### Task requirements
Each line of the material is to be written out exactly.

### Supplied data
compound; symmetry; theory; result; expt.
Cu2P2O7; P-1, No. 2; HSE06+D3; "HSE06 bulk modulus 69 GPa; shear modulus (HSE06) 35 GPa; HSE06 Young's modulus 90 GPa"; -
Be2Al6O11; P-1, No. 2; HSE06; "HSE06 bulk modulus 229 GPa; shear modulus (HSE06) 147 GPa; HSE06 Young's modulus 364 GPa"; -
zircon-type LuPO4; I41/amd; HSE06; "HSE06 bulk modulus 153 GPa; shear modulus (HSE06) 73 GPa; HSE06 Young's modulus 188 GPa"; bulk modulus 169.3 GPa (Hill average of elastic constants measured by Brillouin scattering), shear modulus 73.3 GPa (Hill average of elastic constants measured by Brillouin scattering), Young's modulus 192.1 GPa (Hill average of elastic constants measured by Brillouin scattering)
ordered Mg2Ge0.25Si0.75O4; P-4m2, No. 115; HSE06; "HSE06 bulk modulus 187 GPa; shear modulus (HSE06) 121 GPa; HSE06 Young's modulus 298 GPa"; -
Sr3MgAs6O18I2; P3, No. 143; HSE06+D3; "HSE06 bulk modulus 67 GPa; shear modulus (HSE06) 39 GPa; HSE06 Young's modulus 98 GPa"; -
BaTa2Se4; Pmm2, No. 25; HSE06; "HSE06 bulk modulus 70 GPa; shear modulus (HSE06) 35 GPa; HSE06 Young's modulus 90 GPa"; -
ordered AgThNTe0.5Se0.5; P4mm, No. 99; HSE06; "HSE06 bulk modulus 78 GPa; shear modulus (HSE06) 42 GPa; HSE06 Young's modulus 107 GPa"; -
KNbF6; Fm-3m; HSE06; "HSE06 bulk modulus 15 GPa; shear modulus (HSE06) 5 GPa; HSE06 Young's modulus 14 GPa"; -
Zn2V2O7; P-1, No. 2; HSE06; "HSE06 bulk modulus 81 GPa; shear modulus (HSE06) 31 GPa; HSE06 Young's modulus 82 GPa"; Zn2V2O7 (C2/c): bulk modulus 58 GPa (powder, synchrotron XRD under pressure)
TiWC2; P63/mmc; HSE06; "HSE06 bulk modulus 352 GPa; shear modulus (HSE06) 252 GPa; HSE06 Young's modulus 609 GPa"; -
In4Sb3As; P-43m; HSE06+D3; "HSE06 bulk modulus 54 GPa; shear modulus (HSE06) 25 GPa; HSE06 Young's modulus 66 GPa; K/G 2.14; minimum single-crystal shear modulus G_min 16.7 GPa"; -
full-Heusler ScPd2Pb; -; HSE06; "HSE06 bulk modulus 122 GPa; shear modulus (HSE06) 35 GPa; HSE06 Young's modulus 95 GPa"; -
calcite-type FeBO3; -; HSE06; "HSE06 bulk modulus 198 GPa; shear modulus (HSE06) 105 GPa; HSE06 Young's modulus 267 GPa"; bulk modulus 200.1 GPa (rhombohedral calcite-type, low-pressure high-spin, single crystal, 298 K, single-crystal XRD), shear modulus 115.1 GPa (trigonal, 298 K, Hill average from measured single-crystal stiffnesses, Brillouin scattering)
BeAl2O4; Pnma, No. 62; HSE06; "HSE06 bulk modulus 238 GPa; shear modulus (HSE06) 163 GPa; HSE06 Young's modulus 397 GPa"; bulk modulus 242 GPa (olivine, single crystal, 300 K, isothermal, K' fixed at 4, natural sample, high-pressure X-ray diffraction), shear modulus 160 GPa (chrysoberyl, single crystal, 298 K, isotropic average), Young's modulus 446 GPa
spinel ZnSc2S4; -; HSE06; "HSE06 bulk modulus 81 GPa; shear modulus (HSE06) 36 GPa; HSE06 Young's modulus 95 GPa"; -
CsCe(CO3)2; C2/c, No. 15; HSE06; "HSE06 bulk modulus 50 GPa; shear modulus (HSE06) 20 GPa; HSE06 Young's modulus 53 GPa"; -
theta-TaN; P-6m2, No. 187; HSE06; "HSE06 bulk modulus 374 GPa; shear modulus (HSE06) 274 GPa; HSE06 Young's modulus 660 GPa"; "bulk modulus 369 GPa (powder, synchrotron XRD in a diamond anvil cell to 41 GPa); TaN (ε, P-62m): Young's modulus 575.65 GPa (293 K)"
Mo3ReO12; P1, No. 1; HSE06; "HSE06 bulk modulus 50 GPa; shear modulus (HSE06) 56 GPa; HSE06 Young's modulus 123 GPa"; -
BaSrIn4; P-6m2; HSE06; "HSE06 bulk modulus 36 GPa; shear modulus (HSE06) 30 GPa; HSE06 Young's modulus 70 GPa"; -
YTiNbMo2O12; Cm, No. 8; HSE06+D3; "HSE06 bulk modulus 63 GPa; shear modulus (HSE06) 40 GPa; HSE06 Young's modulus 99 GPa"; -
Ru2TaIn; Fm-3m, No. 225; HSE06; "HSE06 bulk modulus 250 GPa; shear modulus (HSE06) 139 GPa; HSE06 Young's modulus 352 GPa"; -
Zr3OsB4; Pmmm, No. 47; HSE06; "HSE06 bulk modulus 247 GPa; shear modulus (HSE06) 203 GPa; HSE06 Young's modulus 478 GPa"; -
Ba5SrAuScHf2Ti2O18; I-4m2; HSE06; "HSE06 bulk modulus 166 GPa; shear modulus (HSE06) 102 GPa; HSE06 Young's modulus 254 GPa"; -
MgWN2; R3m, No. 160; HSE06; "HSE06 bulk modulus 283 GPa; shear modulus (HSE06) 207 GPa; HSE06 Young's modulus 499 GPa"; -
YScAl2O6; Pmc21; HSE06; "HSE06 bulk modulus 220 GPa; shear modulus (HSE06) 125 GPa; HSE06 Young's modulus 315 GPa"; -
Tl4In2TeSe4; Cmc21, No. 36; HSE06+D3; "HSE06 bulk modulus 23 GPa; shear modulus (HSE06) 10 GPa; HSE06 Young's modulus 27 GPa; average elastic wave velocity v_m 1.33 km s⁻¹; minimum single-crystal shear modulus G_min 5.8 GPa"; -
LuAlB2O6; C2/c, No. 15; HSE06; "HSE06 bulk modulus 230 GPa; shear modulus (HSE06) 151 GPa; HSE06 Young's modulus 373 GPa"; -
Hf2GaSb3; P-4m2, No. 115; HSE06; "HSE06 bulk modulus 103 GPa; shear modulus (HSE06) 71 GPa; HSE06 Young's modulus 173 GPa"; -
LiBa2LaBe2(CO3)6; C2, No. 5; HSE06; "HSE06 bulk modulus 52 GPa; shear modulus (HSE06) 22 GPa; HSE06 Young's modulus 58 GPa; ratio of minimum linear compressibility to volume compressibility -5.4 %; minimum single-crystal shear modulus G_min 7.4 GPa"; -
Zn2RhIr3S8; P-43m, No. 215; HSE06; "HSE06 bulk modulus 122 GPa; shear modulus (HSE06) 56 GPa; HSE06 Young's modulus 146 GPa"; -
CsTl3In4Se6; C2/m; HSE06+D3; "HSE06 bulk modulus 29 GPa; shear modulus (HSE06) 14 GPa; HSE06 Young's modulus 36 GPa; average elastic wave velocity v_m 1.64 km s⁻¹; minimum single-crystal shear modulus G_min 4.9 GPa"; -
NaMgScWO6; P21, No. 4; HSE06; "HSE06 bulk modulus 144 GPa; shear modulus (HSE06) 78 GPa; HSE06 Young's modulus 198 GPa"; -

### Answer for the task
compound; symmetry; theory; result; expt.
Cu2P2O7; P-1, No. 2; HSE06+D3; "HSE06 bulk modulus 69 GPa; shear modulus (HSE06) 35 GPa; HSE06 Young's modulus 90 GPa"; -
Be2Al6O11; P-1, No. 2; HSE06; "HSE06 bulk modulus 229 GPa; shear modulus (HSE06) 147 GPa; HSE06 Young's modulus 364 GPa"; -
zircon-type LuPO4; I41/amd; HSE06; "HSE06 bulk modulus 153 GPa; shear modulus (HSE06) 73 GPa; HSE06 Young's modulus 188 GPa"; bulk modulus 169.3 GPa (Hill average of elastic constants measured by Brillouin scattering), shear modulus 73.3 GPa (Hill average of elastic constants measured by Brillouin scattering), Young's modulus 192.1 GPa (Hill average of elastic constants measured by Brillouin scattering)
ordered Mg2Ge0.25Si0.75O4; P-4m2, No. 115; HSE06; "HSE06 bulk modulus 187 GPa; shear modulus (HSE06) 121 GPa; HSE06 Young's modulus 298 GPa"; -
Sr3MgAs6O18I2; P3, No. 143; HSE06+D3; "HSE06 bulk modulus 67 GPa; shear modulus (HSE06) 39 GPa; HSE06 Young's modulus 98 GPa"; -
BaTa2Se4; Pmm2, No. 25; HSE06; "HSE06 bulk modulus 70 GPa; shear modulus (HSE06) 35 GPa; HSE06 Young's modulus 90 GPa"; -
ordered AgThNTe0.5Se0.5; P4mm, No. 99; HSE06; "HSE06 bulk modulus 78 GPa; shear modulus (HSE06) 42 GPa; HSE06 Young's modulus 107 GPa"; -
KNbF6; Fm-3m; HSE06; "HSE06 bulk modulus 15 GPa; shear modulus (HSE06) 5 GPa; HSE06 Young's modulus 14 GPa"; -
Zn2V2O7; P-1, No. 2; HSE06; "HSE06 bulk modulus 81 GPa; shear modulus (HSE06) 31 GPa; HSE06 Young's modulus 82 GPa"; Zn2V2O7 (C2/c): bulk modulus 58 GPa (powder, synchrotron XRD under pressure)
TiWC2; P63/mmc; HSE06; "HSE06 bulk modulus 352 GPa; shear modulus (HSE06) 252 GPa; HSE06 Young's modulus 609 GPa"; -
In4Sb3As; P-43m; HSE06+D3; "HSE06 bulk modulus 54 GPa; shear modulus (HSE06) 25 GPa; HSE06 Young's modulus 66 GPa; K/G 2.14; minimum single-crystal shear modulus G_min 16.7 GPa"; -
full-Heusler ScPd2Pb; -; HSE06; "HSE06 bulk modulus 122 GPa; shear modulus (HSE06) 35 GPa; HSE06 Young's modulus 95 GPa"; -
calcite-type FeBO3; -; HSE06; "HSE06 bulk modulus 198 GPa; shear modulus (HSE06) 105 GPa; HSE06 Young's modulus 267 GPa"; bulk modulus 200.1 GPa (rhombohedral calcite-type, low-pressure high-spin, single crystal, 298 K, single-crystal XRD), shear modulus 115.1 GPa (trigonal, 298 K, Hill average from measured single-crystal stiffnesses, Brillouin scattering)
BeAl2O4; Pnma, No. 62; HSE06; "HSE06 bulk modulus 238 GPa; shear modulus (HSE06) 163 GPa; HSE06 Young's modulus 397 GPa"; bulk modulus 242 GPa (olivine, single crystal, 300 K, isothermal, K' fixed at 4, natural sample, high-pressure X-ray diffraction), shear modulus 160 GPa (chrysoberyl, single crystal, 298 K, isotropic average), Young's modulus 446 GPa
spinel ZnSc2S4; -; HSE06; "HSE06 bulk modulus 81 GPa; shear modulus (HSE06) 36 GPa; HSE06 Young's modulus 95 GPa"; -
CsCe(CO3)2; C2/c, No. 15; HSE06; "HSE06 bulk modulus 50 GPa; shear modulus (HSE06) 20 GPa; HSE06 Young's modulus 53 GPa"; -
theta-TaN; P-6m2, No. 187; HSE06; "HSE06 bulk modulus 374 GPa; shear modulus (HSE06) 274 GPa; HSE06 Young's modulus 660 GPa"; "bulk modulus 369 GPa (powder, synchrotron XRD in a diamond anvil cell to 41 GPa); TaN (ε, P-62m): Young's modulus 575.65 GPa (293 K)"
Mo3ReO12; P1, No. 1; HSE06; "HSE06 bulk modulus 50 GPa; shear modulus (HSE06) 56 GPa; HSE06 Young's modulus 123 GPa"; -
BaSrIn4; P-6m2; HSE06; "HSE06 bulk modulus 36 GPa; shear modulus (HSE06) 30 GPa; HSE06 Young's modulus 70 GPa"; -
YTiNbMo2O12; Cm, No. 8; HSE06+D3; "HSE06 bulk modulus 63 GPa; shear modulus (HSE06) 40 GPa; HSE06 Young's modulus 99 GPa"; -
Ru2TaIn; Fm-3m, No. 225; HSE06; "HSE06 bulk modulus 250 GPa; shear modulus (HSE06) 139 GPa; HSE06 Young's modulus 352 GPa"; -
Zr3OsB4; Pmmm, No. 47; HSE06; "HSE06 bulk modulus 247 GPa; shear modulus (HSE06) 203 GPa; HSE06 Young's modulus 478 GPa"; -
Ba5SrAuScHf2Ti2O18; I-4m2; HSE06; "HSE06 bulk modulus 166 GPa; shear modulus (HSE06) 102 GPa; HSE06 Young's modulus 254 GPa"; -
MgWN2; R3m, No. 160; HSE06; "HSE06 bulk modulus 283 GPa; shear modulus (HSE06) 207 GPa; HSE06 Young's modulus 499 GPa"; -
YScAl2O6; Pmc21; HSE06; "HSE06 bulk modulus 220 GPa; shear modulus (HSE06) 125 GPa; HSE06 Young's modulus 315 GPa"; -
Tl4In2TeSe4; Cmc21, No. 36; HSE06+D3; "HSE06 bulk modulus 23 GPa; shear modulus (HSE06) 10 GPa; HSE06 Young's modulus 27 GPa; average elastic wave velocity v_m 1.33 km s⁻¹; minimum single-crystal shear modulus G_min 5.8 GPa"; -
LuAlB2O6; C2/c, No. 15; HSE06; "HSE06 bulk modulus 230 GPa; shear modulus (HSE06) 151 GPa; HSE06 Young's modulus 373 GPa"; -
Hf2GaSb3; P-4m2, No. 115; HSE06; "HSE06 bulk modulus 103 GPa; shear modulus (HSE06) 71 GPa; HSE06 Young's modulus 173 GPa"; -
LiBa2LaBe2(CO3)6; C2, No. 5; HSE06; "HSE06 bulk modulus 52 GPa; shear modulus (HSE06) 22 GPa; HSE06 Young's modulus 58 GPa; ratio of minimum linear compressibility to volume compressibility -5.4 %; minimum single-crystal shear modulus G_min 7.4 GPa"; -
Zn2RhIr3S8; P-43m, No. 215; HSE06; "HSE06 bulk modulus 122 GPa; shear modulus (HSE06) 56 GPa; HSE06 Young's modulus 146 GPa"; -
CsTl3In4Se6; C2/m; HSE06+D3; "HSE06 bulk modulus 29 GPa; shear modulus (HSE06) 14 GPa; HSE06 Young's modulus 36 GPa; average elastic wave velocity v_m 1.64 km s⁻¹; minimum single-crystal shear modulus G_min 4.9 GPa"; -
NaMgScWO6; P21, No. 4; HSE06; "HSE06 bulk modulus 144 GPa; shear modulus (HSE06) 78 GPa; HSE06 Young's modulus 198 GPa"; -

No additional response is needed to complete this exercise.